Others set the English decor at odds with the decidedly non English clientele and tradition. Some (probably) come pretty close, though it’s hard to mimic an alien culture without falling (accidentally) into parody. At any rate: there are none in ‘A’s corner of Russia -where the usual bars prosper instead. He tells me of his UK findings :-
“I went to pubs and watched the local life. Sometimes it was noisy, sometimes not. Karaoke night was pleasant -listening to Beatles songs -and I saw the English relaxing. They drank beer and sang songs.” He familiarised himself with the minutiae of English public/social behaviour, as he describes it: “the small details; new colours of the whole picture.”
Nobody wants to hear your Karaoke (and other bad behaviours)
“Usually in Russia,” he continues: “We relax with friends in a not-so-public place; more closed. You don’t want others to see your Karaoke (which is also popular). We don’t shout or sing (in public). We keep to our social groups.” There’s a whole tangent here to pursue another time, – and we will, but for now just accept this reality.

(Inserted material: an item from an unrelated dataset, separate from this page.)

Calculated properties

Calculations on gaseous MoO2(OiPr) (name: isopropoxodioxomolybdenum) with PBE0-D3(BJ)//ωB97X-D3(BJ) (remark: not checked against measurements) yield a vertical ionization energy of 8.75 eV, an adiabatic ionization energy of 8.39 eV, a vertical electron affinity of 1.45 eV, an adiabatic electron affinity of 1.66 eV and an anion vertical detachment energy of 1.79 eV.

Calculations on gaseous GaMe3(SMe2) (name: (dimethyl sulfide)trimethylgallium) with r²SCAN-D4//ωB97X-D3(BJ) (remark: not checked against measurements) yield a vertical ionization energy of 8.42 eV, an adiabatic ionization energy of 7.51 eV and an adiabatic electron affinity (the anion is in loosely held pieces) of 0.29 eV.

Calculations on gaseous TaHF3 (name: trifluorohydridotantalum) with r²SCAN-D4//ωB97X-D3(BJ) (remark: not checked against measurements) yield a vertical ionization energy of 8.47 eV, an adiabatic ionization energy of 7.60 eV, a vertical electron affinity of 0.42 eV, an adiabatic electron affinity of 1.01 eV and an anion vertical detachment energy of 1.82 eV.

Calculations on gaseous SnF2Cl (name: chlorodifluorotin) with CCSD(T)//ωB97X-D3(BJ) (remark: not checked against measurements) yield a vertical ionization energy of 10.50 eV, an adiabatic ionization energy of 9.49 eV, a vertical electron affinity of 3.49 eV, an adiabatic electron affinity of 4.16 eV and an anion vertical detachment energy of 4.68 eV.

“Some Russian colleagues behave very badly!” he reveals. “It’s like an adventure for them -it’s so different to Russia. They speak very loudly and laugh about stupid things. In a pub everybody can shout! Some behave in an uncultured way and I was embarrassed.” Unfortunately, there was worse to come. ‘A’ continues: “In a cafe it was quiet and colleagues began to shout -and laugh- at friends on the other table and (this continued) at bus stops and in the street.”

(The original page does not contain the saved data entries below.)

Calculated properties

| crystal | space group | case | functional | theoretical E<sub>gap</sub> [eV] | experiment |
|---|---|---|---|---|---|
| MgMoO4 | C2/c | - | DD-PBE0 | 5.0 | MgMoO4 (C2/m): optical gap = 4.97 eV (the energy at which the edge's Urbach tails converge, from 100 to 500 K, by optical absorption, on a single crystal) |
| Al<sub>7</sub>GaN<sub>8</sub> | Cmmm, orthorhombic | (001) in-plane biaxial strain of -1% | DFT-HSE06 | 5.0 | - |
| Ba<sub>4</sub>NiZn | P4/mmm, tetragonal | - | DFT-HSE06 | 0.0 | - |
| Ag<sub>2</sub>Rh<sub>3</sub>Sb | P-3m1, trigonal | (0001) in-plane biaxial strain of -1.2% | rMS-RPBEl | 0.0 | - |
| AgPS | Pnma, orthorhombic | at a pressure of 3 GPa | HISS | 1.2 | - |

“They used very rough words,” he says, euphemistically referring to the highest level of Russian profanity. “They were sure that nobody understood them, so: ok! I feel shame when Russian do this. At that point” he adds: ”I did not want to be Russian!”.
We are not friends
It’s the sense of freedom whilst in a foreign culture that is to blame -so ‘A’ tells me. As if schoolboys in a sweet shop of profanity; they are all far away from home and its rules that bind them. “It’s not the work of the brain” ‘A’ reveals; “They think with their souls.” Of course, I am reminded of the behaviour of some Brits when doused in European sun and alcohol. ‘A’ would probably cringe.
“You cannot do this in Russia,” he informs me: “It is prohibited. Someone would call the police or hit you (!).” With occasional condemnation by ‘A’ and others, the ‘problem’ members are usually left to their antics, and given some distance, publicly. “We are not friends” ‘A’ states plainly. They are adults, it is not my duty to teach them. Some also have higher posts at work.”
Yes, to humiliatingly criticise a senior in front of home colleagues and foreign public will indeed store trouble for you back home. One day it will come to greet you. In summary, ‘A’ states: “You should understand that you are in a different country. Locals don’t like it when you behave differently (ie: badly!). We have a saying” he adds:-
“Do not go into another monastery with your own rules.”
It’s not your rules that apply there, of course. And it’s not your monastery either.